I’m in a union, and somehow they are able to sell the party line that 3% is a decent raise.
It doesn’t even cover cost of living, so if you like your current job and position then you are stuck with ever-shrinking adjusted income for your term.
The side effect is that the only way to get decent raises internally is to position-hop. Level 1, level 2, level 3, then change to a separate business unit and repeat the cycle.
I’m currently peaked in my current position and, even though I love my job and my bosses think I’m a valuable kick-ass employee, I’ll be forced to say goodbye and pretend that the next business-unit-du-jour is the career path I really really want.
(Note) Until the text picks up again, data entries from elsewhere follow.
Calculated properties

| compound | space group | system | functional | remark | result | measured |
|---|---|---|---|---|---|---|
| monoclinic mercury zinc telluride Hg2ZnTe3 | C2 | -0.5% uniaxial strain along [100] | r2SCAN+SOC | - | mean atomic volume 30.8 Å^3/atom | - |
| half-Heusler YNiBi | - | - | PBEsol | - | lattice parameter a 6.390 Å; theoretical density 9.078 g/cm3; mean nearest-neighbour (NN) spacing 2.767 Å; shortest Y–X distance (X in the first shell) 2.767 Å; maximum distance from Y to its first-shell neighbors 2.767 Å | a = 6.412 Å (polycrystal) |
| Chevrel-phase Mo6TlS8 | - | - | vdW-DF-cx | - | DOS within ~0.4 eV of EF 0.567 states/eV per atom | - |
| monoclinic SnSiO4 | Cc | - | PBE | - | conduction-band effective mass 0.75 m_0 | - |
| Bi2Mn2O3Se2 | I4/mmm | +3% uniaxial strain along [100] | r2SCAN+rVV10 | not the ground state | DOS within ~0.2 eV of EF 0.079 states/eV per atom; spin polarization P close to the Fermi level 45.60 %; highest spin magnetic moment among all atomic sites 4.385 Bohr magnetons | - |
| indium gallium selenide InGaSe3 | - | 2D sheet, -2% uniaxial strain in its plane, at right angles to a shortest lattice vector | PBE | doubtful | conduction band minimum below the vacuum level 5.71 eV | - |
| D022 Ni3Cr | - | - | revPBE | not the ground state | DOS within ~0.2 eV of EF 0.948 states/eV per atom; average electron speed at the Fermi level 2.494 10⁵ m/s; spin polarization P close to the Fermi level 43.38 %; highest spin magnetic moment among all atomic sites 1.443 Bohr magnetons | - |
| tetragonal intermetallic Fe2CoNi | P4/mmm | - | r2SCAN | - | net spin moment 2.17 μ_B/atom | - |
| trigonal W3TiS6Se2 | P3m1 | - | r2SCAN | doubtful: it includes the strain energy of another functional's geometry | ΔEf -0.91 eV/atom | - |
| tetragonal Hf4CN2 | I4/mmm | - | WC | - | DOS within ~0.2 eV of EF 0.467 states/eV per atom | - |
| orthorhombic intermetallic HfTiNi2Sn2 | Pmn2_1 | +4.5% biaxial strain in the (100) plane | PET-MAD-S 1.6 (machine-learned potential) | - | lowest optical phonon frequency at Γ (imaginary shown as negative) 70.44 cm^-1 | - |
| tetragonal sodium copper oxide Na3CuO3 | P4_2/mnm | -0.75% biaxial strain in the (110) plane | PBEsol | doubtful | conduction-band effective mass 2.77 m_0 | - |
| CsCl-type TaW | - | - | PBE | - | theoretical density 17.76 g/cm3; mean nearest-neighbour (NN) spacing 2.809 Å; lattice parameter a 3.243 Å; smallest separation between any tungsten atom and another atom 2.809 Å | - |
| Sn2GeSi | P-4m2 | +1% biaxial strain in the (001) plane, other dimensions held | PBEsol | - | lowest optical phonon frequency at Γ (imaginary shown as negative) 57.37 cm^-1 | - |
| H2HfTeO6 | R-3 | - | HSE06@PBE | - | calculated smallest valence-to-conduction band gap at the same k-point 4.275 eV | - |
| RuSi2 | Fm-3m | - | optB88-vdW | - | mean atomic volume 15.6 Å^3/atom | - |
| cubic SrCaHfTiO6 | F-43m | - | PBEsol | doubtful: it includes the strain energy of another functional's geometry | ΔEf -3.31 eV/atom | - |
| rhombohedral SnSi6C7 | R3m | +4.5% shear strain between [0001] and [1-100] | PBE | - | strain energy 9.589 meV atom⁻¹; σ_shear 6.067 GPa | - |
| orthorhombic SiSn | Pmm2 | - | PBEsol | - | elastic-constant Debye temperature TD 285.1 K | - |
| tetragonal LiCu4PAs2 | P4/mmm | - | PET-OMAD-S (machine-learned potential) | - | G_Hill 14.05 GPa; Hill Young's modulus EH 38.78 GPa; elastic stiffness constant C11 75.22 GPa; elastic stiffness constant C12 33.79 GPa; elastic stiffness constant C13 40.15 GPa; elastic stiffness constant C33 122.0 GPa | - |
| monoclinic magnesium zinc sulfide Mg5ZnS6 | C2/m | +1% uniaxial strain along [100] | PBEsol | - | reciprocal of the direction-averaged inverse hole effective mass 0.712 m_0; strain energy 0.664 meV atom⁻¹; stress along the uniaxial loading direction (positive for tension) 1.310 GPa | - |
| tetragonal barium lead ruthenium oxide BaPbRu2O6 | P4_2/mcm | - | PBE | - | mean atomic volume 13.0 Å^3/atom | - |
| cubic lead titanium oxide | Pm-3m | started as Pmmm | PBE | - | ΔEf -2.25 eV/atom | PbTiO3 (P4mm): formation enthalpy -1191 kJ/mol (single crystal, 298 K, Knudsen effusion mass spectrometry with DSC heat capacities) |
| hexagonal sodium niobium sulfide NaNbS2 | P6_3/mmc | - | revPBE | - | lowest optical phonon frequency at Γ (imaginary shown as negative) 50.75 cm^-1 | - |
| orthorhombic intermetallic PdAuSn8 | C222 | at 4 GPa | r2SCAN | doubtful | DOS at the Fermi level 0.389 states/eV per atom | - |
| trigonal lanthanum yttrium lutetium oxide La2YLuO6 | P3m1 | - | SevenNet-l3i5 (machine-learned potential) | - | lowest optical phonon frequency at Γ (imaginary shown as negative) 53.36 cm^-1 | - |
| tetragonal HfZrO4 (hafnium zirconate) | P4/nbm | on the lattice of HfTiO4 | r2SCAN | doubtful | reciprocal of the direction-averaged inverse hole effective mass 1.235 m_0 | - |
| rhombohedral zinc indium aluminum oxide Zn3InAlO6 | R3m | -1% uniaxial strain along [0001] | PBEsol | without LO-TO splitting | top zone-centre optical mode 685 cm^-1 | - |
| monoclinic indium gallium nitride InGa5N6 | Cm | +1% uniaxial strain along [100] | GLLB-SC | - | calculated VBM–CBM gap 2.29 eV | - |
| Li2BiNbO6 | P4/m | at 8 GPa | PBE | - | calculated VBM–CBM gap 0.31 eV | - |
| trigonal PtSeTe | P3m1 | -2.4% biaxial strain in the (10-10) plane | rev-vdW-DF2 | - | lattice constant c 4.924 Å; theoretical density 10.14 g/cm3; mean nearest-neighbour (NN) spacing 2.608 Å; shortest Se–X distance (X in the first shell) 2.585 Å; maximum distance from Se to its first-shell neighbors 2.615 Å; lattice strain Δd/d0 of the (10-10) planes 1.797 % | - |
| TaNbIr2 | P4/mmm | +1.6% biaxial strain in the (001) plane | MACE-MPA-0 (machine-learned potential) | without LO-TO splitting | top zone-centre optical mode 190 cm^-1 | - |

If you work for a large, publicly traded company, successful or not, standard raise should be historical inflation indexed for the last 15-20 years (or is it 12-15?). I got this figure from my new friend in HR. I have no idea where this methodology came from. It averages out to a base of 2.3-2.5%. Assuming there were no layoffs, the absolute bottom line raise in my company is then “gracefully rounded” (as my CFO puts it) to 3%. Success and failures of the company will modify it. We have one struggling division pay out 1.5%, some meager bonuses, mostly stock. On the other hand, the successful divisions were paying out 8-15%, with bonuses (if it’s like mine, then it’s 15-25%), and restricted stock units. Since I work for the parent and all money goes to us, but we also have a declining stock price, I’m going to guess that we’re going to be somewhere between 3.5-10% (but no one will get 10%, I’m sure), with bonuses (which were good last year at 25%), and some of us will get RSUs. The worst year we’ve had was 3-5% raise, no stock, 3-5% bonus, on average throughout the company. The sales and business development teams I work with made out like bandits if they hit their comp plan.
So, overall, imo, if it’s just 3% and nothing else, with a somewhat successful company (i.e. they operated according to plan), then that raise both sucks and blows.
And yet companies wonder why people change jobs every 2 years. Maybe because they get sick of new hires making more than them?